The following are comments on
the Oasis “Cyber Threat Intelligence (CTI)
Technical Committee” draft charter from
Cory Casanave of Model Driven Solutions.
Basis of interest: Model Driven
Solutions is a submitter to the OMG
Operational Threat & Risk Model RFP (http://www.omg.org/cgi-bin/doc.cgi?sysa/2014-6-17),
which is referenced in the draft CTI
charter (https://lists.oasis-open.org/archives/members/201504/msg00006.html
). There is substantial overlap but some
important differences in the intent and
substance of the OMG standards effort and
that as proposed by the Oasis CTI TC.
These comments are intended to help both
organizations develop standards that are
in the best interests of the community of
vendors, consumers and other stakeholders.
Of particular importance is
making sure that Cyber threats and risks
are not made yet another “stovepipe” as we
are faced with a world where the
boundaries between the physical and cyber
world are porous and an estimated 80% of
threats are blended between cyber and
physical. Protecting our citizens,
property and critical infrastructure
requires that we can “connect the dots”
between all hazards and all risks from
threat actors, system failures and natural
disasters. This federation of information
must happen at “machine speed” to enable
effective and responsive analytics and
information sharing to prevent and
mitigate the impacts of threats and risks.

####

* TO DO
List the three things that, according to the comments on the draft CTI charter, need protecting and so require that we can “connect the dots”.

* DATA BLOCK
####

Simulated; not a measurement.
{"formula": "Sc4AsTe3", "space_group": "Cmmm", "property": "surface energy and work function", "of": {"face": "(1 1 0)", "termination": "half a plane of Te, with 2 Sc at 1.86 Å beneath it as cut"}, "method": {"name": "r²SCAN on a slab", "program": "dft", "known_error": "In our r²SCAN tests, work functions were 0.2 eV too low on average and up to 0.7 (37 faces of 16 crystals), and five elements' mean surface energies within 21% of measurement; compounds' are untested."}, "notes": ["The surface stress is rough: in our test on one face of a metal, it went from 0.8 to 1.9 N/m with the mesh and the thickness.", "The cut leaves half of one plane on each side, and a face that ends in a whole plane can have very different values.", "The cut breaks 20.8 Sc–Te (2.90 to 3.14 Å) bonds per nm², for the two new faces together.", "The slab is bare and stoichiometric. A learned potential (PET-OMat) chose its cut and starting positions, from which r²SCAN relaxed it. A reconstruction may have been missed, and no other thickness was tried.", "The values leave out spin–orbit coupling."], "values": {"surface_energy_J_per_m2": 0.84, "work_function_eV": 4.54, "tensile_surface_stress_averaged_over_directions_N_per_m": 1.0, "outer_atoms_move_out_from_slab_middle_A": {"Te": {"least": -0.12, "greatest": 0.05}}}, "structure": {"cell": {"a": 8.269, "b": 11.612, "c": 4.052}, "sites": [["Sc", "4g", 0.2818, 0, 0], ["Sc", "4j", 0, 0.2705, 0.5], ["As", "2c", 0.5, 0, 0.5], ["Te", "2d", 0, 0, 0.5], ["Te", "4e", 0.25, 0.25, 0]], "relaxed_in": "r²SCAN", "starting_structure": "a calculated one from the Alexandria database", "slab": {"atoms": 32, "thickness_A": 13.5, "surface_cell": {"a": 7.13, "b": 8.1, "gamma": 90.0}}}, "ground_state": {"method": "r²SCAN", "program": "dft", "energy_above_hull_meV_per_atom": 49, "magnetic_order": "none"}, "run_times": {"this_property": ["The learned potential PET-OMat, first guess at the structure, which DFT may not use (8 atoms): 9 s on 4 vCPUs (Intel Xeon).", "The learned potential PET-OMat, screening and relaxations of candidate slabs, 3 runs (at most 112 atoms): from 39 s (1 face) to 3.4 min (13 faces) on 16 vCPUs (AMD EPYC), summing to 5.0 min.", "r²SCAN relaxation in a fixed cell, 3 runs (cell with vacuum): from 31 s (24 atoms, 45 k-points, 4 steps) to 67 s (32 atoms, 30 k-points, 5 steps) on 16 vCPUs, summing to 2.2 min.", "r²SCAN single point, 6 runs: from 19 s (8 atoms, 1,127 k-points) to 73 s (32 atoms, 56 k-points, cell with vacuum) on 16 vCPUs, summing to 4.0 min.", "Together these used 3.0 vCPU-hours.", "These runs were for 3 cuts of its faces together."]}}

####

* SOLUTION TO THIS EXERCISE
- Our citizens
- Property
- Critical infrastructure